Encouraged by Cambodia’s policy to establish large-scale agriculture under the Economic Land Concessions (ELC) scheme, and incentivized by the European agreement “Everything but Arms” (EBA) with least developed countries, Cambodia attracted large amounts of investment into sugar production, allowing the country to export their products at a fixed minimum price and without tariffs to the European Union. Investments attracted in this context, caused some of the most depressing land grab conflicts in Cambodia. Among them are the evictions surrounding Phnom Penh Sugar Co. Ltd.’s sugarcane plantations for the production of what some called “blood sugar” (1;5;7). In February 2010, Phnom Penh Sugar Company (PPSC), owned by ruling party senator and business tycoon Ly Yong Phat, was granted an ELC covering 8,343ha in Thpong district, Kamping Speu district. Another ELC amounting to 9,052ha, located in Omlaing commune, Oral district, was granted to the sister company Kampong Speu Sugar Company (KSSC), owned by his wife Kim Hean. On March 21, Prime Minister Hun Sen further signed a sub-decree to classify 4,700ha in the Oral Wildlife Protected Area as an extension of the concession land granted to KSSC. Both companies, which are closely associated and further belong to the same family, control now more than 23,000ha of ELC land, while the legal limit per ELC is set to 10,000ha (2).

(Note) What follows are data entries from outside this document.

Relaxed structures from a DFT study of Re on Zn's site in ZnTe (F-43m)

They can include metastable forms and reference structures, such as a clean host or a free molecule. Learned potentials proposed many of the starting structures, and made any amorphous part.

A periodic cell (ReTe27Zn26, charge +3, atomic moments summing to 1.7 μB), relaxed in r2SCAN+rVV10:
54
Lattice="9.1221 0 -9.1221 0 9.1221 -9.1221 9.1221 9.1221 0" pbc="T T T"
Te 10.565 10.59 -16.808
Te 13.682 13.677 -16.703
Te 16.718 16.735 -16.718
Te 10.64 7.611 -13.663
Te 7.615 10.626 -13.652
Te 13.684 10.681 -13.681
Te 10.665 13.679 -13.682
Te 16.707 13.677 -13.682
Te 13.684 16.706 -13.682
Zn 6.1 6.101 -12.144
Zn 9.13 9.12 -12.123
Zn 12.142 12.154 -12.136
Te 13.684 13.677 -10.656
Te 10.634 4.588 -10.634
Te 7.602 7.598 -10.643
Te 13.662 7.608 -10.641
Te 4.593 10.626 -10.631
Te 10.642 10.639 -10.642
Te 16.788 10.608 -10.572
Te 7.612 13.655 -10.632
Te 10.652 16.735 -10.641
Zn 9.123 6.127 -9.121
Zn 6.121 9.12 -9.115
Zn 12.125 9.118 -9.128
Zn 9.122 12.129 -9.122
Re 9.113 18.171 -9.13
Zn 6.007 3.12 -9.006
Zn 3.109 6.023 -9.021
Te 7.61 4.587 -7.609
Te 4.582 7.611 -7.603
Te 10.642 7.598 -7.601
Te 7.602 10.638 -7.602
Te 13.649 10.623 -7.614
Te 10.629 13.653 -7.613
Zn 3.046 3.058 -6.072
Zn 6.066 6.082 -6.063
Zn 12.147 6.105 -6.096
Zn 9.113 9.116 -6.117
Zn 6.107 12.154 -6.102
Zn 6.009 0.113 -6.006
Zn 9.011 3.13 -5.998
Zn 0.096 6.025 -6.013
Zn 3.11 9.049 -6.012
Te 4.559 4.554 -4.562
Te 7.602 7.607 -4.577
Te 10.626 10.622 -4.593
Zn 3.115 0.113 -3.113
Zn 0.113 3.122 -3.115
Zn 9.033 6.026 -3.103
Zn 3.058 6.083 -3.057
Zn 6.019 9.052 -3.101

The procedure and impacts of establishing the sugarcane plantation have been devastating for the local population. Concessions were granted without prior consultation or environmental or social impact assessments. Formally recognized community forests, orchards, farming and residential of around 1500 families from 21 villages located in Thpong and Aoral district was seized and bulldozed backed up by military presence. Villagers were evicted and resettled in areas with lack of adequate infrastructure and productive land and without proper compensation (see project details). Facing food insecurity and a drastic loss of livelihood, villagers were forced to start working on the sugarcane plantation. Low salary required to take children out of school to send also them to work on the plantation as child labour. Working conditions have been dramatically harsh and dangerous; several workers have been killed so far by cane-cutting machines (2). Also the environmental impacts are devastating, including dumping of waste into community streams, which has provoked fish dying, and sickness of villagers and their livestock (2). The evictions were resisted by all kinds of mechanisms, ranging from protests, over small-scale arson and throwing stones on company equipment, to highway barricades (1). Several villagers who protested have been facing lawsuits and trials or have been arbitrarily arrested. Uprising was further largely repressed since the beginning, through police and military presence. In fact, KSSC employed the former Khmer Rouge Batallion 313 as private army to intimidate villagers, to force them to accept completely inappropriate compensations and to protect the concessions land.
(2). In January 2014, social and environmental impact assessments leaked to Inclusive Development International (IDI) and Equitable Cambodia, two national NGOs supporting the case, revealing that the supposed ethical banking group ANZ has financed the project with several “tens of millions of dollar” (3), in spite of completely dismissed social and environmental recommendations of the assessment report, which some moreover described as a “whitewash report”, as it did not mention the forced evictions associated to the plantations (2). On behalf of 681 families that were forcibly displaced and dispossessed, IDI and Equitable Cambodia filed on October 6, 2014 a formal OECD complaint against ANZ for financing this devastating land grab (2). Impacts mentioned in the report include the military-backed up forced evictions, violation of human rights, arbitrary arrests and widespread use of child labor (4). Finally, also the EU started to revise its EBA policy and to assess its adverse effects (5).